Source:
National JournalPOLITICS
Labor's Lost Love
Union chiefs weigh primary challenges to Democratic senators cool to their agenda.
by James A. Barnes
Saturday, Jan. 30, 2010
It's not one big happy family for the Democrats when it comes to some of the brothers and sisters in the house of labor. Frustrations are so great that union chiefs on the AFL-CIO's executive committee have discussed backing primary election challenges to Democratic senators cool to their agenda.
The idea was kicked around at the executive committee's January 25 meeting in Washington, even though just over a year ago labor pulled out all the stops to put a Democrat in the White House and expand the Democratic majorities in the House and Senate. "Some people clearly supported" the challenges, said Gerald McEntee, president of the American Federation of State, County, and Municipal Employees, who participated in the meeting by speakerphone.
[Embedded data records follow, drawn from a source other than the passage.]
DFT results

DFT (LDA) predicts that a neutral vacant Ga site (site 2 of 4) in triclinic ordered Ga0.7Al0.3 (P-1) (gallium-rich, 30 atoms/cell) (remark: doubtful: it includes the strain energy of another functional's geometry) has a formation energy of 0.2 eV.
DFT-PBEsol gives substitutional Ni on the Mn site in tetragonal CsF4Mn (P4/n) (sublattice concentration 1/4) a net spin moment of the cell of 13 μB and a largest spin moment on one atom of 3.174 μB.
hybrid DFT (HSE06) predicts that the (11-20) surface of rhombohedral Hf2NZn (R-3m) (4.8-Å-thick slab) has a density of states within about 0.2 eV of the Fermi level of 0.390 states/eV per atom.
r2SCAN+D3(BJ) gives substitutional W on the Ta site (12-fold site) in tetragonal B2Ta3 (P4/mbm) (sublattice concentration 1/18) a substitution energy of 0.0 eV.
TASK gives substitutional C on the N site (site 5 of 7) in rhombohedral Hf4N7Ti3 (R3m) (4.76% C substitution) a density of states within about 0.4 eV of the Fermi level of 0.322 states/eV per atom.
DFT-PBEsol gives tetragonal Nb8Rh (I4/mmm) (remark: without LO-TO splitting) a highest zone-center phonon frequency of 229 cm⁻¹.
HSE12s predicts that In3Al4As5Sb2 (Cm) has a computed widest gap near the Fermi level of 0.991 eV and a computed gap between filled and empty levels of 0.991 eV.
rVV10 gives a two-dimensional (2D) nanosheet of rhombohedral HfSe6Sn2 (R-3) (number of layers: 1) an electron affinity of 6.0 eV.
DFT-PBEsol predicts that a neutral vacant Al site (next to 4 P) in hexagonal Al3NP2 (P63mc) (cell size N_atoms = 48) (remark: doubtful) has a net spin moment of the cell of 0.268 μB and a largest spin moment on one atom of 0.022 μB.
DFT-PBEsol gives monoclinic AlAu8Pd2 (C2/m) a lowest optical phonon at the zone centre (negative if imaginary) of 51.68 cm⁻¹.
hybrid DFT (HSE06) predicts that the (110) surface of half-Heusler AsCdNa (13.8-Å-thick slab) has a computed band gap of 0.7 eV.
DFT (LDA) predicts that rhombohedral GaRh4Sc3 (R-3m) has a density of states within about 0.4 eV of the Fermi level of 0.354 states/eV per atom.
DFT (r2SCAN) gives orthorhombic Au3LaPt (Imm2) a volume of 21 Å³ per atom.
DFT (r2SCAN) gives a neutral S-on-Ru antisite defect in tetragonal Cu3RuS4 (I-42m) (cell size N_atoms = 32) a mean outward shift of the defect site's first shell of neighbours of 0.121 Å and a largest shift of a host atom of 0.252 Å.
HSE12+SOC gives the (0001) surface of W3Te4 (R-3) (7.8 Å film) an ionization potential of 4.8 eV.
DFT-PBEsol gives cubic MnRuVZn (F-43m) (remark: doubtful) a volume of 13 Å³ per atom.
DFT-r2SCAN gives Mn₇W(PO₄)₁₂ in P1, triclinic a volume of 11 Å³ per atom.
DFT-HSE06 gives Cr₃(BO₃)₂ in Pnnm, orthorhombic a theoretical least direct gap of 3.74 eV, a density of 4.05 g/cm³ and an energy above competing phases of 83 meV/atom.
r²SCAN+rVV10 predicts that the neutral Zn vacancy in K₄Zn₄H₆Te₃ in Cmc2₁, orthorhombic has a change of the net moment by a vacancy of 0.00 μB.
DFT-r2SCAN predicts that a NaBa₄B₃N₆(321) slab in Im3̄m, cubic (remark: may be polar) has a surface energy of 0.9 J/m².
DFT-r2SCAN gives an YAu₄(231) slab in I4/m, tetragonal a surface energy of 1.1 J/m².
r²SCAN+rVV10 predicts that Li8Cd4InSn2SbTe16 in P-4m2 has a formation energy of -0.6 eV per atom.
DFT-r2SCAN gives DyVO4 in I41/amd (remark: 4f moments left out) a net magnetic moment of 0.0 μB per atom.
DFT-r2SCAN predicts that the neutral Se vacancy in K₃BaSc₄AsSe₇ in Cm, monoclinic (Se-rich conditions) has a formation energy of 3.9 eV.
DFT-r2SCAN predicts that Sc₄Ir₅Ga in P4/mmm, tetragonal has a volume of 16 Å³ per atom.
DFT-r2SCAN predicts that TiW2Cd in P4/nmm has a volume of 17 Å³ per atom.
DFT-r2SCAN predicts that LaNiSi₂ in Cmcm, orthorhombic has a formation energy of -0.8 eV per atom.
DFT-r2SCAN gives an YPd₅Hg₂(114) slab in I4/mmm, tetragonal a work function of 4.2 eV.
DFT-r2SCAN gives Be₃BN₃ in R3m, rhombohedral a formation energy of -1.1 eV per atom.
r²SCAN+rVV10 gives a KLiTlMgSbSe₄(101̄7) slab in R3m, rhombohedral a surface energy of 0.3 J/m².
r²SCAN+rVV10 predicts that CaNi₈Zn₁₁Ge₄ in Imm2, orthorhombic has a net magnetic moment of 0.0 μB per atom.
r²SCAN+U predicts that Na₄Mn₁₁O₂₄ in C2/m, monoclinic has a shear modulus of 35 GPa and a Young's modulus of 90 GPa.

Computed values

Ga3AlSb4 (space group P-43m, no. 215); PET-OMAD-S (machine-learned potential); V/N 29 Å^3/atom
InGaO3 (space group C2/m, no. 12), 2 GPa; PBE; V/N 12 Å^3/atom [observed: InGaO3 (P63/mmc) at ambient pressure: volume 11.42 Å³/atom (diffraction)]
First-principles data

According to r2SCAN+D4, orthorhombic BiO(IO$_{3}$) (bismuth oxyiodate) [Pca2$_{1}$, No. 29] has a mass density of 7.47 g cm⁻³ and an energy relative to competing phases of -41 meV per atom. According to r2SCAN+rVV10 with the gap of HSE06, with independent particles, tetragonal ordered Mg$_{0.5}$Cd$_{0.5}$Se [P-4m2, No. 115] has a film extinction coefficient at 633 nm of 0.00 and a 633 nm refractive index (RI) of the film of 2.39. At the Boltzmann equation in r2SCAN+rVV10 level, trigonal NiHfCl$_{6}$ [P-31c, No. 163] (remark: without scattering by spins) shows a κ$_{L}$,max/κ$_{L}$,min (r2SCAN+vdW, 300 K) of 3.91, a lattice thermal conductivity along the least conductive direction at 300 K (BTE, r2SCAN) of 0.77 W/(m·K) and a κ$_{l}$,avg (300 K, phonon BTE, r2SCAN) of 2.27 W/(m·K). At the HSE06 hybrid DFT level, CuMg2InSe4 [I-4] shows a computed electronic band gap of 1.9 eV. At the r2SCAN+rVV10 level, rhombohedral ordered CaTe$_{0.25}$Se$_{0.75}$ [R3m, No. 160] shows a lattice thermal conductivity along the most conductive direction at 300 K (BTE, r2SCAN) of 2.85 W/(m·K). At the r2SCAN+rVV10 level, orthorhombic In$_{4}$Se$_{3}$ (tetraindium triselenide) [Pnnm, No. 58] shows a volume per atom of 28 Å³/atom. According to r2SCAN meta-GGA, tetragonal Sc$_{4}$AsSe$_{3}$ [I4/mmm, No. 139] has a volume per atom of 20 Å³/atom. According to r2SCAN meta-GGA, the triclinic MgGaF$_{5}$(101) surface [P1, No. 1] has a surface energy per unit area of 0.7 J m⁻².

Computed values

Calculations on MoSTe/PtSeTe bilayer with r²SCAN+rVV10 yield an E_b of 15.74 meV Å⁻², an interfacial distance of 3.902 Å and an interfacial dipole of -0.112 eV.
Calculations on In0.0625Ga0.9375Sb/In0.375Al0.625As0.4375Sb0.5625 on GaSb(001) with HSE06 + SOC yield a ΔE_c (second layer relative to the first layer) of 0.180 eV, a ΔE_v (first layer relative to the second layer) of 0.526 eV, a theoretical band gap E_g of the first layer of 0.499 eV and a theoretical band gap E_g of the second layer of 1.206 eV.
Calculations on a crystalline Ir3Nb/a-ZrO2 stack, with 2 interfacial O atoms per nm² with r²SCAN (remark: a learned potential made the glass; this method failed its lab check) yield an effective work function (EWF) of 4.719 eV.
With r²SCAN+rVV10 with HSE06 band edges, we obtain for the MgPdF6(01-12) (R-3)/CaCN2(01-12) (R-3m) heterojunction a ΔE_v (film relative to the substrate) of -2.97 eV and a ΔE_c (film relative to the substrate) of -3.58 eV.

Calculated properties

compound & symmetry & method & result \\
\hline
(NH4)2MnCl6 & I4/m & r2SCAN+U+rVV10 & electron DOS mass m$_{de}$ 1.3 m₀; CB effective density of states at room temperature 3.7e+19 cm^-3; energy separation to the next conduction band of the same spin 0.41 eV; m$_{h}$ 1.6 m₀; valence-band density-of-states effective mass 5.9 m₀; effective density of states in the valence band at room temperature 3.6e+20 cm^-3 \\
Au4 Nb5 Pd1 & P4/mmm & r2SCAN & elastic stiffness C11 286 GPa; elastic stiffness C12 114 GPa; elastic stiffness C13 169 GPa; elastic stiffness C33 280 GPa; elastic stiffness C44 116 GPa; elastic stiffness C66 35.6 GPa \\
F1 O2 W1 & Pc & r2SCAN+U & mean W Bader volume 10.0 Å3; mean O Bader volume 15.4 Å3; mean F Bader volume 14.4 Å3 \\
Cu1 Ga3 La2 Rh4 & P$\bar{4}$m2 & r2SCAN & ΔE$_{f}$ -0.76 eV atom⁻¹ \\
Ge1 In1 Ir1 & Pnma & r2SCAN & (ρλ)_max (worst transport axis) 17.2 ×10⁻¹⁶ Ω m² \\
Li3CuO2 & Ibam & HSE06 & computed E$_{g}$ (direct) 3.14 eV; computed energy gap including spin-orbit interaction 3.13 eV \\
Ba2Ga2SiO7 & P21 & r2SCAN & elastic stiffness C11 141 GPa; elastic stiffness C12 63.4 GPa; elastic stiffness C13 62.3 GPa; elastic stiffness C22 163 GPa; elastic stiffness C23 73.3 GPa; elastic stiffness C33 161 GPa \\
Cu5 Pt2 & C2/c & r2SCAN & (ρλ)_max (worst transport axis) 16.1 ×10⁻¹⁶ Ω m² \\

First-principles data

When MgZrAlB$_6$ (Pbam) is calculated with r²SCAN, the volume is 9.4 Å³ per atom.
We ran r²SCAN+rVV10 on MgSc$_2$S$_3$ (Immm) and found that its width of the clear window above the lowest plasmon is 1.23 eV, its width of the hyperbolic range of photon energy is 0.00 eV, its chroma C* is 68, its lightness L* is 66, its redness a* is 11 and its yellowness b* is 67.
When cubic perovskite SrNbO$_3$ is calculated with r²SCAN, the volume is 13.2 Å³ per atom. In experiments on SrNbO3 (Pnma), the volume is 13.07 Å³/atom (diffraction).
We ran r²SCAN on the Ba$_9$La$_2$Ti$_{12}$O$_{36}$ (110) surface (Cm) and found that its surface energy is 0.97 J/m².
We ran r²SCAN+rVV10 on HgCdZn (C2/c) and found that its formation energy is 0.03 eV per atom.
We ran Boltzmann equation in r²SCAN+U on VO (Pmmn) and found that its share of the lattice thermal conductivity that is tunnelling between modes in r2SCAN+U at 300 K is 0.00 % and its mean width of the phonons, as a share of their frequency, in r2SCAN+U at 300 K is 0.5 %.
When PrAc$_2$RhO$_7$ (Cmcm) is calculated with r²SCAN (remark: 4f moments left out; the magnetic order is undecided), the largest atomic moment is 0.87 μB, the magnetisation is 0.14 T and the lead of parallel spins over the best other order is 1 meV per magnetic atom.
We ran BSE on r²SCAN on Ag$_9$Si$_2$O$_8$(NO$_3$) (P1) and found that its linear dichroism of the N K edge is 20.16 Mb and its depth of the N K edge's first peak under the conduction band by the Bethe-Salpeter equation is 2.8 eV.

Simulation summary

According to rev-vdW-DF2//r2SCAN+rVV10, the reaction Ru(dmbd)(CO)3 → Ru(dmbd)(CO)2* + CO* (Ru(dmbd)(CO)3 = tricarbonyl(2,3-dimethylbutadiene)ruthenium) at a full inhibitor layer of aniline (bound by aniline → C6H6N* + ½ H2; 1.9 per nm²) on bare Ru(0001) (1.57 nm² cell) (remark: not checked against measurements) has an energy change of reaction from isolated reactants to adsorbed products of -3.71 eV.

McEntee said that no specific proposal was advanced for mounting primary fights against Democrats whom the leaders view as less than loyal to labor's cause. Rather, "it was a matter of discussion. When you're in the condition we're in, legislatively, you're looking around like a blinded doe; you're looking for means to pay back and make things better."
The chairman of the AFL-CIO's political committee continued, "Maybe it might be a good idea to let
really know some things, let them know where we really stand; maybe we primary some of them--'Blue Dogs' or others."
United Steelworkers President Leo W. Gerard said of the labor chieftains' discussion, "A number of us expressed our dismay with some of the senators from the Democratic Party who have held up and helped delay not only the passage of the health care bill but all kinds of other things that would help middle-class workers." The prospect of encouraging Democratic primary challenges will be raised with the Steelworkers' executive board when it meets next month, he added. Three senators' names will be brought up specifically, Gerard said: Joe Lieberman of Connecticut, Blanche Lincoln of Arkansas, and Ben Nelson of Nebraska. Lincoln is up for re-election this year; the terms of Lieberman and Nelson run through 2012.